Without any real direction, we head to the wizard's lair, where we had recently captured him. Recovering and studying his spellbook, we uncover the spell that he used to escape the dungeon. I attempt to cast the spell myself, but it only causes a large heft of green smoke to fill the area, alerting the guards. I'm dragged before the lord of the realm who says "You tried to cast a spell, so you're a wizard. We'll burn you at dawn."

So, let's retry this adventure from the start, shall we?

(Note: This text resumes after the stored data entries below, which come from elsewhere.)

We ran r²SCAN on Ga2TaSbO8 (Cmmm) and found that its Sb a-axis RMS displacement at 298 K is 0.048 Å, its √⟨u_b²⟩ of Sb at 298 K is 0.070 Å, its root-mean-square displacement of antimony along the c axis at 298 K is 0.047 Å, its O a-axis RMS displacement at 298 K is 0.071 Å, its √⟨u_b²⟩ of O at 298 K is 0.077 Å and its root-mean-square displacement of oxygen along the c axis at 298 K is 0.064 Å.
When Ag2NiF4 (Pbam) is calculated with r2SCAN+U and HSE06, the ion-clamped dielectric constant is 3.00, the ionic part of the relative permittivity is 5.39, the index of refraction is 1.73, the double refraction is 0.015, the reflectivity below the band gap is 0.072 and the electronic polarizability αe is 8.62 Å³ per formula unit.
When altaite (PbTe) is calculated with r2SCAN+rVV10 and r2SCAN, the electron polaron coupling constant α is 0.472, the electron polaron binding energy is 7.0 meV, the electron polaron effective mass is 0.16 m_e, the hole Fröhlich parameter αh is 0.432, the Eb (hole polaron) is 6.4 meV and the hole polaron effective mass is 0.13 m_e.
We ran PBEsol + SOC on Pt2Te3 (R-3m) and found that its phonon energy ħω below which 50% of the resistivity ρ(77 K) arises is 10 meV.
We ran r2SCAN + SOC on valence-band holes in paracelsian (BaAl2Si2O8) (remark: The holes are so heavy that they may hop rather than move in bands, which the calculation assumes) and found that its thermopower S with 1e+18 carriers/cm³ at 600 K is 834 uV/K, its thermopower S with 1e+19 carriers/cm³ at 600 K is 636 uV/K, its thermopower S with 1e+20 carriers/cm³ at 600 K is 438 uV/K and its thermopower S with 1e+21 carriers/cm³ at 600 K is 240 uV/K.
We ran r²SCAN on GdZnAsO (P4/nmm) and found that its phonon free energy Fph(50 K) is 37 meV per atom, its phonon free energy Fph(100 K) is 34 meV per atom, its phonon free energy Fph(200 K) is 15 meV per atom, its phonon free energy Fph(298 K) is -13 meV per atom, its phonon free energy Fph(600 K) is -141 meV per atom and its phonon free energy Fph(1000 K) is -369 meV per atom.
We ran r²SCAN on Hf2ON2 (I4/mmm) and found that its average linear CTE at 1000 K is 2.3 ppm/K and its average linear CTE at 1300 K is 2.4 ppm/K.
We ran r2SCAN+U on Ba3Ta2MoO9 (barium tantalum molybdenum oxide) (P-3m1) and found that its one-dimensional rms displacement of Ba atoms at 298 K is 0.076 Å, its one-dimensional rms displacement of Ta atoms at 298 K is 0.051 Å, its one-dimensional rms displacement of Mo atoms at 298 K is 0.051 Å and its one-dimensional rms displacement of O atoms at 298 K is 0.079 Å.
We ran r2SCAN+rVV10 on CdGaSbSe (R3m) and found that its average on-site harmonic force constant for cadmium is 82 N/m, its average on-site harmonic force constant for gallium is 135 N/m, its average on-site harmonic force constant for antimony is 152 N/m and its average on-site harmonic force constant for selenium is 119 N/m.
When electrons in Cu4In3AlSe8 (P1) is calculated with r2SCAN + SOC (remark: The undoped crystal's own electrons and holes change the coefficient by 10 μV/K or more up to 10¹⁸ per cm³ at 600 K and up to 10¹⁹ at 900 K, and the second set's often at heavier doping and lower temperature too. Those values hang on the gap, and on giving electrons and holes the same relaxation time. r2SCAN usually makes a gap too narrow. HSE06 gives these bands a gap of 1.01 eV), the thermopower S with 1e+18 carriers/cm³ at 600 K is -210 uV/K and the thermopower S with 1e+19 carriers/cm³ at 600 K is -108 uV/K.
When n-type carriers in orthorhombic perovskite CaZrS3 is calculated with HSE06 + SOC, the peak thermoelectric power factor per relaxation time at 300 K is 25 ×10¹⁰ W/(m K² s), the peak thermoelectric power factor per relaxation time at 600 K is 53 ×10¹⁰ W/(m K² s) and the peak thermoelectric power factor per relaxation time at 900 K is 77 ×10¹⁰ W/(m K² s).
We ran r²SCAN on TiCrP (P-62m) and found that its phonon free energy Fph(50 K) is 54 meV per atom, its phonon free energy Fph(100 K) is 53 meV per atom, its phonon free energy Fph(200 K) is 44 meV per atom, its phonon free energy Fph(298 K) is 28 meV per atom, its phonon free energy Fph(600 K) is -63 meV per atom and its phonon free energy Fph(1000 K) is -241 meV per atom.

This time, upon running into the dungeons to prevent the wizard from making his escape, I jump right after him into the big ol' portal thing, and wind up standing on a mountainside. We see the Margrave's heir running off into the distance, and the wizard laying on the ground unconscious. It's pretty clear that the wizard has done an ol' mind-swap with the Margrave's heir, but just to be on the safe side, I lop the head off the wizard's body and burn the remains. Fun, for kids.

The book then makes it very clear that I've got a completely different set of clothes, belongings and so on than before I stepped through the portal, leading me to assume that I'm actually in the Margrave's heir's body. Something tells me that it's going to be one of those days... It then tells me that if my ankle hurts, I should turn to a specific page. That's always one of those instructions that makes me wonder if my ankle should be hurting or not, and why it might be, and why it's even asking...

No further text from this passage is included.